He was censured for using inappropriate language, as I understand it. Ne’er has a point been so thoroughly proven by its rebuttal.
What this means is that it’s vital to have control over your tone. If you cuss habitually and without consideration, you are communicating nothing to people who don’t mind, and communicating crassness or stupidity to people who do. But if you never cuss, you’ve cut out a significant portion of the expressive range of your language. Furthermore, if you never cuss, people who do will tend to pick up the impression that you’re prissy; they won’t take you as seriously, and they may well perceive you as holding them in contempt, whether or not you do. The willingness to meet people partway on language usage is a very powerful tool for making friends.
Similarly, if you are constantly hostile in conversations, you accomplish nothing.
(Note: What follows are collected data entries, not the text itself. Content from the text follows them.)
Relaxed point defects in MgZn3S4 (P-43m)

Each is one defect in a periodic cell, named by the atoms that it adds and removes. Nearby atoms may have rearranged, and its site needn't be the most stable one. Unless it was free, the lattice is the bulk crystal's, which may come from another functional.

In in place of one Zn atom (InMg6S24Zn17, charge +1), relaxed in r2SCAN:
48
Lattice="-5.458 -5.458 5.458 -5.458 5.458 5.458 -5.458 0 -10.9159" pbc="T T T"
S -6.927 1.318 -6.783
Zn -8.141 -2.701 -5.504
Mg -5.432 -0.048 -5.409
Zn -8.235 2.756 -5.412
S -9.449 -4.141 -4.133
S -9.535 1.392 -4.051
S -12.312 4.052 -4.06
S -6.871 -1.411 -4.043
Zn -8.141 0.056 -2.75
In -10.917 -2.737 -2.73
Zn -5.448 -2.727 -2.717
Zn -2.73 -0.01 -2.728
Zn -10.917 2.737 -2.728
S -6.854 -4.062 -1.401
S -4.065 -1.391 -1.395
S -12.301 1.392 -1.407
S -6.844 1.414 -1.394
S -9.522 4.054 -1.397
S -9.449 -1.333 -1.326
Zn -8.137 -2.768 0.049
Mg -10.929 0.042 0.049
Mg -5.461 -0.002 0
Zn -8.18 2.735 0.004
S -9.516 -4.065 1.4
S -12.306 -1.411 1.393
S -6.854 -1.388 1.409
S -9.51 1.416 1.407
S -4.063 1.397 1.401
S -6.856 4.066 1.395
Zn -10.901 -2.731 2.727
Zn -5.475 -2.729 2.73
Zn -2.775 -0.052 2.685
Zn -8.188 0.011 2.73
Zn -5.471 2.732 2.714
Zn -13.6 -0.052 2.772
S -9.524 -1.388 4.049
S -4.049 4.046 4.044
S -6.859 -4.064 4.058
S -4.071 -1.41 4.066
S -6.866 1.418 4.051
Zn -8.24 -2.767 5.406
Mg -5.45 0.042 5.41
Mg -5.488 5.409 5.41
Mg -10.916 -0.002 5.46
Zn -8.197 2.736 5.453
S -6.928 -1.334 6.786
S -9.533 1.416 6.852
Zn -8.237 0.055 8.208

In in place of one Zn atom (InMg6S24Zn17, charge -1), relaxed in r2SCAN:
48
Lattice="-5.458 -5.458 5.458 -5.458 5.458 5.458 -5.458 0 -10.9159" pbc="T T T"
S -9.567 -1.491 -6.791
S -7.129 1.085 -6.685
Mg -5.456 -0.069 -5.458
Zn -8.268 2.679 -5.451
Mg -10.901 -5.427 -5.386
Zn -8.22 -2.768 -5.361
S -6.814 -1.446 -4.029
S -9.584 1.37 -4.003
S -9.593 -3.997 -3.948
Zn -2.768 -0.032 -2.754
Zn -8.029 0.106 -2.785
Zn -10.965 2.713 -2.685
In -11.199 -2.269 -2.257
S -6.731 1.545 -1.461
S -4.086 -1.39 -1.377
S -12.349 1.396 -1.364
S -9.51 4.044 -1.42
S -8.904 -1.047 -1.051
Mg -10.859 -0.056 -0.084
Mg -5.55 -0.005 -0.024
Zn -8.169 2.715 -0.034
Zn -8.004 -2.77 0.093
S -9.505 -4.065 1.341
S -12.364 -1.376 1.322
S -9.523 1.427 1.381
S -4.109 1.378 1.374
S -6.858 4.072 1.37
S -6.745 -1.415 1.536
Zn -10.887 -2.636 2.595
Zn -2.858 -0.119 2.703
Zn -13.674 0.024 2.695
Zn -8.16 0.046 2.69
Zn -5.451 2.766 2.706
Zn -5.465 -2.809 2.827
Zn -10.895 2.697 2.76
S -9.533 -1.362 3.941
S -6.86 1.469 4.022
S -6.906 -4.144 4.073
S -12.283 1.346 4.06
Zn -8.298 -2.771 5.347
Mg -10.875 -0.033 5.437
Mg -5.477 0.034 5.399
Zn -8.205 2.73 5.466
S -7.118 -1.237 6.545
S -9.566 1.421 6.854
S -6.871 4.042 6.861
Zn -8.202 0.021 8.159
S -9.536 -1.371 9.522

In in place of one Zn atom (InMg6S24Zn17, charge -3), loosely relaxed in r2SCAN:
48
Lattice="-5.458 -5.458 5.458 -5.458 5.458 5.458 -5.458 0 -10.9159" pbc="T T T"
S -6.978 1.087 -6.919
S -9.545 -1.503 -6.72
Zn -8.155 -2.864 -5.395
Mg -5.556 -0.043 -5.447
Mg -10.878 5.317 -5.383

But… If you are never hostile, if you dare not give offense, you are again denying significant expressive range.
I think it’s vitally important to be able to disagree in a civil manner. But I also think it’s useful to remember that you have the option of choosing not to dignify a particularly odious position with a polite response. This is a completely ineffective communications tactic if used all the time; it makes you out to be totally lacking in self-control, and probably a jerk. But if you are able to be respectful and kind 95% of the time, when people see you drop that and tell someone to fuck off, it does have great communicative power.
My mom points out: All of this includes also baseline references for the people you’re talking to, as well as your existing knowledge of the person you’re hearing talk. It is complicated. My tumblr blog is written much more “offensively” than this one, but both are much more cuss-friendly than a lot of people I know would tend to write; on the other hand, they’re tuned for some of the people I am trying to reach as readers. I can be more polite (and be judged inauthentic), or more coarse (and be judged callow or ineloquent). Rock, meet hard place. Hard place, meet rock.
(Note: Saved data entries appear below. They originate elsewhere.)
Relaxed structures: Pm-3m MgAg(100) on I41/amd ZrSiO4(110)

8 cells of MgAg(100) on 3 of ZrSiO4(110), with [01-1] along [1-10]; the film is strained by +0.5% and −3.3% in the plane and +2.5% along its normal. The learned potential PET-MAD placed the film on the substrate, for up to three pairs of terminations. DFT then relaxed up to 6 Å on each side of the interface, with the rest of the substrate held and the rest of the film rigid, and the same atoms of each slab alone.

The interface (32 Ag, 32 Mg, 96 O, 24 Si and 24 Zr atoms), relaxed in r2SCAN+rVV10:
208
Lattice="-7.8639 5.0422 0 -0.9175 -10.0844 0 0 0 44.8" pbc="T T F"
O -2.27 -8.991 6.594
O -1.866 -6.146 6.58
O -4.586 -3.949 6.594
O -4.182 -1.104 6.58
O -6.901 1.093 6.594
O -6.497 3.938 6.58
Si -2.075 -7.565 7.382
Si -4.39 -2.522 7.382
Si -6.706 2.52 7.382
Zr -6.01 -5.044 7.625
Zr -0.462 -5.044 7.625
Zr -2.777 -0.002 7.625
O -3.428 -7.848 8.325
O -0.733 -7.268 8.339
O -5.744 -2.806 8.325
O -3.048 -2.226 8.339
O -8.059 2.237 8.325
O -5.364 2.816 8.339
O -4.563 -5.456 9.034
O -7.46 -4.624 9.025
O -1.912 -4.624 9.025
O -6.878 -0.414 9.034
O -1.33 -0.414 9.034
O -4.227 0.418 9.025
Si -3.234 -5.042 9.882
Zr -7.165 -2.52 9.854
Zr -1.617 -2.52 9.854
Si -5.55 0.001 9.882
Si -0.001 0.001 9.882
Zr -3.932 2.522 9.854
O -1.053 -8.723 10.742
O -3.094 -6.405 10.737
O -3.369 -3.68 10.742
O -5.409 -1.363 10.737
O -5.684 1.362 10.742
O -7.724 3.679 10.737
O -5.868 -6.407 11.337
O -6.145 -3.678 11.334
O -0.597 -3.678 11.334
O -8.183 -1.365 11.337
O -2.635 -1.365 11.337
O -2.912 1.364 11.334
Zr -2.075 -7.563 12.202
Si -6.007 -5.042 12.202
Si -0.459 -5.042 12.202
Zr -4.391 -2.521 12.202
Si -2.774 0 12.202
Zr -6.706 2.521 12.202
O -7.311 -5.481 13.064
O -1.763 -5.481 13.064
O -4.703 -4.604 13.064
O -4.078 -0.438 13.064
O -7.018 0.438 13.064
O -1.47 0.438 13.064
O -3.545 -7.125 13.676
O -8.469 -2.959 13.676
O -2.921 -2.96 13.676
O -5.861 -2.083 13.676
O -0.312 -2.083 13.676
O -5.236 2.083 13.676
Zr -3.233 -5.042 14.538
Si -7.165 -2.521 14.538
Si -1.616 -2.521 14.538
Zr -5.548 0 14.538
Zr 0 0 14.538
Si -3.932 2.521 14.538
O -4.995 -6.195 15.399
O -7.019 -3.889 15.399
O -1.471 -3.889 15.399
O -7.311 -1.153 15.399
O -1.762 -1.153 15.399
O -3.786 1.153 15.399
O -1.929 -8.932 16.012
O -2.221 -6.195 16.012
O -4.245 -3.889 16.012
O -4.537 -1.153 16.012
O -6.56 1.153 16.012
O -6.852 3.889 16.012
Si -2.075 -7.563 16.873
Zr -6.007 -5.042 16.873
Zr -0.459 -5.042 16.873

As with most of life, choice of tone rewards conscious and intentional decision-making.
Comments [archived]
From: AshtaraSilunar
Date: 2012-01-27 21:25:21 -0600
I curse very rarely, and tend to use more UK than American expressions (“oh bloody hell”, for example). This makes American curses very very effective when I use them, because my friends know that I am very serious or very upset.
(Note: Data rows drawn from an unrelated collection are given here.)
Te -2.06 8.301 34.227
Te -6.189 1.175 34.275
Te -2.042 1.17 34.27
Te -4.11 4.763 34.273
As -0.137 0.145 36.046
As -6.152 -3.571 36.096
As -8.026 0.044 36.05
As -4.158 6.926 36.058
As -4.095 -0.007 36.167
As -6.17 3.537 36.153
As -2.071 3.575 36.164
Te -8.111 2.313 37.64
Te -4.118 2.379 37.636
Te -8.24 -4.713 37.655
Te -6.117 -1.196 37.666
Te -2.057 -1.064 37.653
Te -6.21 5.907 37.66
Te -2.163 5.861 37.665
Al -2.161 -0.04 40.405
Al -7.316 1.772 40.408
Al -3.142 5.334 40.4
Al -6.266 -3.587 40.473
O -4.657 6.113 40.503
O -6.183 -5.278 40.621
O -7.777 -2.814 40.552
O -7.218 0.081 40.617
O -3.669 0.74 40.581
O -4.851 -2.672 40.699
O -0.752 0.894 40.667
O -5.9 2.674 40.733
O -3.103 3.651 40.682
O -8.821 2.491 40.795
O -2.076 -1.674 40.903
O -1.778 6.231 40.917
Al -8.286 -1.22 41.106
Al -4.205 2.339 41.074
Al -9.361 4.129 41.102
Al -5.226 7.653 41.108
O -8.083 -1.302 42.819
Ba -5.251 -0.604 42.773
O -4.129 2.264 42.808
Ba -1.131 2.887 42.782
O -9.341 4.208 42.825
Ba -6.233 4.716 42.79
O -5.231 7.445 42.823
Ba -2.157 8.28 42.783
Al -8.258 -1.266 44.539
Al -4.158 2.297 44.536
Al -9.301 4.09 44.545
Al -5.192 7.626 44.542
O -7.402 -4.885 44.986
O -6.701 -1.983 44.985
O -3.291 -1.325 44.986
O -8.43 0.455 44.986
O -5.565 1.298 44.983
O -2.59 1.577 44.985
O -7.729 3.358 44.985
O -4.319 4.015 44.986
O -1.454 4.858 44.983
O -6.593 6.638 44.983
O -3.618 6.918 44.985
O -2.482 10.198 44.983
Al -6.213 -3.637 45.43
Al -2.102 -0.077 45.43
Al -7.241 1.704 45.43
Al -3.13 5.264 45.43
O -6.21 -3.635 47.157
Ba -5.186 -0.669 47.155
O -2.099 -0.075 47.157
O -7.238 1.705 47.157
Ba -1.075 2.892 47.155
Ba -6.214 4.672 47.155
O -3.127 5.265 47.157
Ba -2.103 8.232 47.155
Al -6.213 -3.634 48.884
Al -2.102 -0.074 48.884
Al -7.241 1.706 48.884
Al -3.13 5.266 48.884
O -7.782 -2.915 49.326
O -4.806 -2.635 49.327
O -7.079 -0.011 49.328
O -3.671 0.645 49.326
O -0.695 0.925 49.327
O -8.809 2.425 49.326
O -5.834 2.705 49.327
O -2.968 3.549 49.328
O -8.107 5.329 49.328
O -4.698 5.986 49.326
O -1.723 6.265 49.327
O -3.996 8.889 49.328
Al -8.268 -1.261 49.77
Al -4.157 2.299 49.77
Al -9.296 4.08 49.77
Al -5.185 7.64 49.77
O -8.268 -1.261 51.497
Ba -5.187 -0.668 51.496
O -4.157 2.299 51.497
Ba -1.076 2.893 51.496
O -9.296 4.079 51.497
Ba -6.215 4.673 51.496
O -5.184 7.639 51.497
Ba -2.104 8.233 51.496
Al -8.269 -1.263 53.224
Al -4.158 2.297 53.224
Al -9.297 4.077 53.224
Al -5.186 7.638 53.224
O -7.402 -4.885 53.668
O -6.701 -1.983 53.668
O -3.291 -1.325 53.668
O -8.43 0.455 53.668
O -5.565 1.298 53.666
O -2.59 1.577 53.668
O -7.729 3.358 53.668
O -4.319 4.015 53.668
O -1.454 4.858 53.666
O -6.593 6.638 53.666
O -3.618 6.918 53.668
O -2.482 10.198 53.666
Al -6.213 -3.637 54.112
Al -2.102 -0.077 54.112
Al -7.241 1.704 54.112
Al -3.13 5.264 54.112
O -6.195 -3.771 55.847
Ba -5.152 -0.51 55.788
O -2.083 -0.211 55.847
O -7.222 1.569 55.847
Ba -1.041 3.05 55.788
Ba -6.18 4.83 55.788
O -3.111 5.13 55.847
Ba -2.069 8.39 55.788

I don’t see cursing as inappropriate in itself; I see it as sometimes situationally inappropriate, if that makes sense. Pain and fury are excellent reasons to use expletives; the fact that your coffee is thirty seconds late is not. Sometimes cursing is the best way to shake someone out of their complacency at a situation, though, as in Campolo’s speech.
If someone around me curses at everything, I’m likely to tune it out as background noise, since they use it to flavor their speech rather than to make a point.